We can all see the benefits of having a large retirement portfolio. If it’s big enough, it can provide you with a standard of living comparable to — or even higher than — the one that you have when you’re working. But let’s face it, not everyone will have a retirement portfolio that will be that large, or even one that will be remotely sufficient. If it looks as if that may be your situation, paying off debt can probably get you a bigger bang for your buck than putting away more money for retirement savings.
Consider the following…
This one is best explained by example.
Let’s say that you have $10,000 that you can use either to invest or to payoff debt. If you invest the money in the stock market and earn the long-term average of about 8%, that will represent an income increase of about $800 per year.
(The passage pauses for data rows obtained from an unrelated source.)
ML-r2SCAN+rVV10 with HSE06 band edges predicts that fcc Au(100) on top of orthorhombic Ca3GeO(121) (remark: this method failed a lab check) has an electron barrier of 0.86 eV. ML-r2SCAN+rVV10 with HSE06 band edges predicts that TaN(10-10) [P-6m2] on top of ZnCdTe2(001) [P-4m2] [zincblende (100)] (remark: this method failed a lab check) has an electron barrier of 1.66 eV.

{"formula": "amorphous Al2O3 with an Al3Ag metal gate, interfacial oxygen 4.5 nm⁻²", "xc": "ML-r2SCAN meta-GGA", "remark": "a learned potential made the glass", "unrelaxed work of separation [J/m²]": 2.68}
{"formula": "Fe4O9Se3W2", "sg": "Cm", "xc": "ML-r²SCAN and r²SCAN+rVV10", "electronic permittivity": 7.23}
{"formula": "double perovskite BiO6Sr2Y", "xc": "ML-HSE06 hybrid DFT", "predicted band gap [eV]": 3.82}
{"formula": "LaSc2P3", "sg": "C2/m", "xc": "ML-r2SCAN meta-GGA", "plasma frequency [eV]": 1.81}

Estimates, from a fitted model

For each compound: ML-estimated fundamental gap [eV]; ML-estimated thermal conductivity k [W/(m K)]; ML-estimated energy of formation [eV/atom]; ML-estimated Debye temperature [K]
CdBiFO2 = 3.09 1.5 -1.6 240
Er0.8Tm1.2Sn2O7 = 4.68 2.0 -2.9 480
Ag0.048Cu0.272Bi2Se3 = 0.67 0.62 -0.32 160
GaTi2KO6 = 3.51 2.9 -2.9 520
Co1.62Al1.38O4 = 3.12 8 -2.4 640
erbium trihydride = 2.55 6.7 -0.62 420
Ca3Cu0.8Ni1.2F2O4 = 2.29 2.9 -2.7 440
TmV2GaO8 = 3.16 4.0 -2.7 440
CrFePr1.7Sc0.3O6 (R3c) = 1.88 3.3 -3.0 490
LaPI5O16 = 4.33 1.1 -1.0 240
Cs2Cd3S4O12 = 4.86 1.2 -1.6 240
Cu2RbSeS6 = 1.93 1.0 -0.38 230
SnS1.94Se0.06 = 2.13 3.6 -0.52 230
ZnErB5O10 = 6.96 6.0 -2.8 700
CrSO6 = 1.99 3.4 -1.4 280
AsKS2 = 2.23 1.5 -0.73 190
YCdBrO2 = 3.88 3.3 -2.6 270
InDy4AsS9 = 2.15 0.78 -1.7 280
Li2K0.07Na0.93Sb = 1.50 2.5 -0.65 310
Co1.9Ba0.1GeO4 = 3.16 3.8 -1.7 490
Bi2SI0.6Br1.4O11 = 3.80 0.9 -0.73 230
AgCuAl2S4 = 3.31 1.3 -1.0 320
AlInAg2Se4 = 1.88 0.60 -0.59 190
V2Cu3O1.6S6.4 (P-1) = 1.11 2.3 -0.80 260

But instead of investing the money, you use it to payoff a car loan with a $300 per month payment and a balance of $10,000. By paying off the debt you reduce the annual expense of your car loan by $3,600, or more than four times the amount that you would earn if you invest the same amount of money.
A car loan is even a bad example, since it will be paid off in a fixed amount of time anyway. But if you apply the same principle to more open ended loan types, such as mortgages and credit cards, the benefit will be more lasting. And that in itself has several advantages from a financial standpoint.
If you payoff debt before retiring, that will allow you to invest more money for your retirement.
For example, in the above example of paying off the car loan instead of investing the money, you will free up $300 each month that can be directed into your retirement savings. And once it is in your retirement plan, it will begin earning you more income.
And naturally, that advantage would be even greater if you were paying off $20,000-$30,000 in credit card debts, or a $200,000 mortgage. The more debt you can eliminate, the more money that you will have available to invest for your retirement.
The “B side” of paying off debt is that by doing so you’ll also reduce your expenses in retirement. Let’s say that your income requirement during retirement is $4,000 per month. Of that amount, $1,600 is debt payment — your mortgage ($1,000 per month), a car payment ($300 per month), and credit card payments totaling $300 per month.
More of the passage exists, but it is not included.